-- What the exercise asks --
Repeat exactly, and only, the lines below starting at the line that contains "Trigonal MgHgZn4Te6 from first principles" and ending at the line that contains "r2SCAN (VASP) | 6×6×1 | not given", inclusive of both.

___

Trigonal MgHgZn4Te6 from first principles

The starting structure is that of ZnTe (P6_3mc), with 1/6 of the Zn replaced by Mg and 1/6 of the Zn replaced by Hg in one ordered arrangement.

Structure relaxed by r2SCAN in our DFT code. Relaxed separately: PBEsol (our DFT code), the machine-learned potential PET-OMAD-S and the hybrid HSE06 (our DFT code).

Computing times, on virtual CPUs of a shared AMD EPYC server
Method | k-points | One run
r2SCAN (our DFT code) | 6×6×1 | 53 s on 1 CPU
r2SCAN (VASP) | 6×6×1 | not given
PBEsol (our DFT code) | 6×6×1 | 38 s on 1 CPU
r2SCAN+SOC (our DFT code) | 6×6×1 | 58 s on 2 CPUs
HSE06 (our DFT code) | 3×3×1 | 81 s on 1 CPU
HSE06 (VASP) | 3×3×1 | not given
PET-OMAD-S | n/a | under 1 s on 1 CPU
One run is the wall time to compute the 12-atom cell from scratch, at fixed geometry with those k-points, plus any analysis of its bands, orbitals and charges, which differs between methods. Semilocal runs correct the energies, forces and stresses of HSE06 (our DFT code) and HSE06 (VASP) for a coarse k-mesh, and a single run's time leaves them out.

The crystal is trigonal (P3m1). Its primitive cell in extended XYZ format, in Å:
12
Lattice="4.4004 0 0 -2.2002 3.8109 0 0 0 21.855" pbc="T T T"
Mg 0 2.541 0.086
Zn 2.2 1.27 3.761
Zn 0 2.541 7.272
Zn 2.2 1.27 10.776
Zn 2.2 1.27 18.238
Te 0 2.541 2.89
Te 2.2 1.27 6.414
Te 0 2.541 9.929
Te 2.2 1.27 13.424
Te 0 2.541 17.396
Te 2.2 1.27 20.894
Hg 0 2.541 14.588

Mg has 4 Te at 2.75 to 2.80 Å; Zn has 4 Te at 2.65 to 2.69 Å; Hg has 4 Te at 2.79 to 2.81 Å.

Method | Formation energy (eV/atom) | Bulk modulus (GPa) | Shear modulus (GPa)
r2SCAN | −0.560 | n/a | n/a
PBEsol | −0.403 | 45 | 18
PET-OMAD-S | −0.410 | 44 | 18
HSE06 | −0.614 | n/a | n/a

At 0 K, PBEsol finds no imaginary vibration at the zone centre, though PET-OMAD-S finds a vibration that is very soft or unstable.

___

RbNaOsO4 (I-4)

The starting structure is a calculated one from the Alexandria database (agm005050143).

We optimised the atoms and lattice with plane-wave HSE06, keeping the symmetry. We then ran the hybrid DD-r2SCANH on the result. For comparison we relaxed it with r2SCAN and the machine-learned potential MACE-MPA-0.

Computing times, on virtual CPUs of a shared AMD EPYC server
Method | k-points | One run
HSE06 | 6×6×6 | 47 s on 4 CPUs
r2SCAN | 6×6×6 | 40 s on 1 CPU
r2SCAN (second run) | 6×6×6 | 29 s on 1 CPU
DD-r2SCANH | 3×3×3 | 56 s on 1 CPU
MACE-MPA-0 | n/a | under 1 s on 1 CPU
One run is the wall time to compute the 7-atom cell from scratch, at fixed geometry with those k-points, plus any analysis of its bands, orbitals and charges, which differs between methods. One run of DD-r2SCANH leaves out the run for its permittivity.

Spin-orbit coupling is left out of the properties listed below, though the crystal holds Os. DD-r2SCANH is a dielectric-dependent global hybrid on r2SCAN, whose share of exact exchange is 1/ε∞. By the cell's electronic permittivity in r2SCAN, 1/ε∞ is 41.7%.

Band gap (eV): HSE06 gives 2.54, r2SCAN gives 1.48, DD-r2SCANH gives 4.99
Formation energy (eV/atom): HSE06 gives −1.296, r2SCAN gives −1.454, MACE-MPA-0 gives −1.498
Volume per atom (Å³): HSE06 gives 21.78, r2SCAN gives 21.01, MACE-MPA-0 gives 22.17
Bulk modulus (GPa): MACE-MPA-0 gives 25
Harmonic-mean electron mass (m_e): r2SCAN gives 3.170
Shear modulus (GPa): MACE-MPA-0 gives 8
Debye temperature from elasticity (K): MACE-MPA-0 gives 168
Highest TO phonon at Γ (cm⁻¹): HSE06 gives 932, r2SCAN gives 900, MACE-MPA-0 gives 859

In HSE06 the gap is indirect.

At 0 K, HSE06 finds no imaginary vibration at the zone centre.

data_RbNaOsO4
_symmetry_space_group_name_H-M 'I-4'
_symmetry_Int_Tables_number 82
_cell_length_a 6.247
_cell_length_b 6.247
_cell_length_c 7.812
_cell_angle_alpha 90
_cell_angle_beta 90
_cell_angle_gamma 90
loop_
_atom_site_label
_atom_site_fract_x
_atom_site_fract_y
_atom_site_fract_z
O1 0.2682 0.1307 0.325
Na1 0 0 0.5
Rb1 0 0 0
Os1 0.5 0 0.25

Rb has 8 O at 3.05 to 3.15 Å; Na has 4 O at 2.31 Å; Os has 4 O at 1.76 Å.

___

-- Result for this exercise --
Trigonal MgHgZn4Te6 from first principles

The starting structure is that of ZnTe (P6_3mc), with 1/6 of the Zn replaced by Mg and 1/6 of the Zn replaced by Hg in one ordered arrangement.

Structure relaxed by r2SCAN in our DFT code. Relaxed separately: PBEsol (our DFT code), the machine-learned potential PET-OMAD-S and the hybrid HSE06 (our DFT code).

Computing times, on virtual CPUs of a shared AMD EPYC server
Method | k-points | One run
r2SCAN (our DFT code) | 6×6×1 | 53 s on 1 CPU
r2SCAN (VASP) | 6×6×1 | not given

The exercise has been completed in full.